Anthony Scaramucci told CNN that he is putting together a coalition of former Trump Cabinet officials to denounce the President ahead of the 2020 election.
Said Scaramucci: “I’m in the process of putting together a team of people that feel the exact same way that I do. This is not a ‘Never Trump’ situation. This not just screeching rhetoric. This is — OK, the guy is unstable. Everyone inside knows it, everyone outside knows it. Let’s see if we can find a viable alternative.”
He added: “Moreover, I have to get some former Cabinet officials in unity to speak up about it. They know it’s a crisis.”
Scaramucci did not provide any names of people associated with the coalition he said he is assembling, but predicted that by “middle to late fall” there will be a “trove” of people willing to speak out against Trump.
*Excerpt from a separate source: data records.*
Compound, Space group, System, lab value, Method, Remark, Result
rhombohedral InSe, -, "Li_In center (site 1 of 2), 7.14% Li-doped", "undoped InSe (γ, R3m): band gap 1.25 eV (single crystal, 298 K, PL peak energy, exfoliated multilayer flake about 20 nm thick, photoluminescence)", TASK, -, calculated widest DOS gap near the Fermi level E_F 0.861 eV; calculated highest occupied to lowest unoccupied eigenvalue gap 0.000 eV
15R-SiC, R3m, "Mn substituting for Si (site 2 of 5), 1 in 20", "undoped SiC (15R, R3m): band gap 3.0 eV (indirect)", HSE, doubtful, calculated widest DOS gap near the Fermi level E_F 0.409 eV
ZrHf2S2Se4, "P-3m1, trigonal", "Ta_Zr center, 1 of 4 replaced", -, HSE06+D3(BJ), -, calculated widest DOS gap near the Fermi level E_F 0.203 eV; calculated highest occupied to lowest unoccupied eigenvalue gap 0.000 eV
SnCs2Cl4Br2, "I4/mmm, tetragonal", "neutral Cu_i center, 36-atom supercell", -, HSE, -, calculated widest DOS gap near the Fermi level E_F 1.805 eV; calculated highest occupied to lowest unoccupied eigenvalue gap 0.000 eV
VLi2F6, "P42/mnm, tetragonal", "neutral Vac_Li center, 36-atom supercell", -, HSE, doubtful: the result may owe much to the strain of another method's geometry, calculated widest DOS gap near the Fermi level E_F 2.183 eV; calculated highest occupied to lowest unoccupied eigenvalue gap 0.511 eV
WSSe, "Pmma, orthorhombic", -, "WSSe (P3m1): optical gap 1.84 eV (film, 1 layer, photoluminescence band centre)", HSE06+D3(BJ), -, calculated widest DOS gap near the Fermi level E_F 1.416 eV; calculated highest occupied to lowest unoccupied eigenvalue gap 1.416 eV
In2Ge2O7, "Fd-3m, cubic", "Si_Ge center, 1 of 8 replaced", undoped In2Ge2O7 (C2/m): band gap 4.43 eV, HSE, -, calculated widest DOS gap near the Fermi level E_F 3.115 eV; calculated highest occupied to lowest unoccupied eigenvalue gap 3.115 eV
NiCdRb2F6, "Fm-3m, cubic", "neutral V_Ni center, 40-atom supercell", -, r²SCAN, not the ground state; doubtful, calculated widest DOS gap near the Fermi level E_F 2.108 eV
ordered KCaP0.5As0.5, "P4mm, tetragonal", "Ge_As center, 1 of 4 replaced", -, WC, -, calculated widest DOS gap near the Fermi level E_F 0.897 eV; calculated highest occupied to lowest unoccupied eigenvalue gap 0.000 eV
Y2SrO4, "Cmcm, orthorhombic", "Na_Sr center, 10% Na-doped", undoped Y2SrO4 (Pnma): band gap 6.1 eV (vacuum-ultraviolet reflectance), HSE, doubtful: the cell isn't fully relaxed, calculated widest DOS gap near the Fermi level E_F 4.522 eV; calculated highest occupied to lowest unoccupied eigenvalue gap 0.000 eV; total spin magnetic moment of the cell 1 Bohr magnetons; maximum local spin moment 0.106 Bohr magnetons
TaIrSi, F-43m, "Ge substituting for Si, 1 in 16", -, evGW0@r2SCAN, -, calculated widest DOS gap near the Fermi level E_F 1.273 eV; calculated highest occupied to lowest unoccupied eigenvalue gap 1.273 eV
CoSr2Ge2O7, "P-421m, tetragonal", -, -, GGA-PBEsol, -, calculated widest DOS gap near the Fermi level E_F 0.757 eV; calculated highest occupied to lowest unoccupied eigenvalue gap 0.440 eV
SiO2, "P212121, orthorhombic", "Pt_Si center (site 1 of 2), 6.25% Pt-doped", "undoped SiO2 (amorphous, fused silica): band gap 9.0 eV (298 K)", HSE, -, calculated widest DOS gap near the Fermi level E_F 2.496 eV; calculated highest occupied to lowest unoccupied eigenvalue gap 2.073 eV; total spin magnetic moment of the cell 2 Bohr magnetons; maximum local spin moment 0.797 Bohr magnetons
Pb2CaBr6, -, two-dimensional crystal, -, LDA, -, calculated widest DOS gap near the Fermi level E_F 3.019 eV; calculated highest occupied to lowest unoccupied eigenvalue gap 3.019 eV
ordered Mg0.4Cd0.4Hg0.2S, "P1, triclinic", -, -, HSE, -, calculated widest DOS gap near the Fermi level E_F 2.348 eV; calculated highest occupied to lowest unoccupied eigenvalue gap 2.348 eV
chalcopyrite CdGeP2, -, "Co_Cd center, 1 of 10 replaced", undoped CdGeP2 (I-42d): band gap 1.8 eV (0 K), r²SCAN, -, calculated widest DOS gap near the Fermi level E_F 0.637 eV; calculated highest occupied to lowest unoccupied eigenvalue gap 0.637 eV
GaS, "R-3m, rhombohedral", -, "GaS (3-layer polytype, R-3m): band gap 2.55 eV (film, room-temperature photoluminescence)", DD-r2SCANH, -, calculated widest DOS gap near the Fermi level E_F 2.883 eV; calculated highest occupied to lowest unoccupied eigenvalue gap 2.883 eV
SnGe6, "P-1, triclinic", "Si_Sn center, 1 of 4 replaced", -, HISS+SOC, -, calculated widest DOS gap near the Fermi level E_F 0.690 eV; calculated highest occupied to lowest unoccupied eigenvalue gap 0.690 eV
HfCr2CaO6, "R3, rhombohedral", "Ni_Cr center (site 1 of 2), 1 of 8 replaced", -, HSE, doubtful, calculated widest DOS gap near the Fermi level E_F 3.691 eV; calculated highest occupied to lowest unoccupied eigenvalue gap 0.000 eV; total spin magnetic moment of the cell 4 Bohr magnetons; maximum local spin moment 2.818 Bohr magnetons
GaIn2Se3, "C2/m, monoclinic", -, -, PBEsol+D3(BJ), -, calculated widest DOS gap near the Fermi level E_F 0.916 eV; calculated highest occupied to lowest unoccupied eigenvalue gap 0.916 eV
ordered HfS0.25Se1.5Te0.25, "Cm, monoclinic", -, -, HSE06+D3(BJ), -, calculated widest DOS gap near the Fermi level E_F 0.755 eV; calculated highest occupied to lowest unoccupied eigenvalue gap 0.755 eV
Ti3Ba4O10, "Fmm2, orthorhombic", "Hf_Ti center (site 1 of 2), 1 of 6 replaced", -, GGA-PBEsol, -, calculated widest DOS gap near the Fermi level E_F 2.282 eV; calculated highest occupied to lowest unoccupied eigenvalue gap 2.282 eV
Mo3S2Se4, -, "neutral V_Mo center (next to 1 S and 5 Se) in a sheet, 27-atom supercell", -, HISS, -, calculated widest DOS gap near the Fermi level E_F 0.696 eV; calculated highest occupied to lowest unoccupied eigenvalue gap 0.696 eV
TaTlF6, "R-3, rhombohedral", "Cd_Tl center, 1 of 4 replaced", -, TASK, -, calculated widest DOS gap near the Fermi level E_F 3.468 eV; calculated highest occupied to lowest unoccupied eigenvalue gap 2.115 eV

The Business Roundtable has dropped the “shareholder primacy” creed that has driven U.S. capitalism for decades, urging companies to consider the environment and workers’ wellbeing alongside their pursuit of profits, the Financial Times reports.
It is a significant departure from the bedrock belief that businesses serve the owners of their capital — a philosophy championed by Nobel Prize-winning economist Milton Friedman and which has driven corporate America for decades.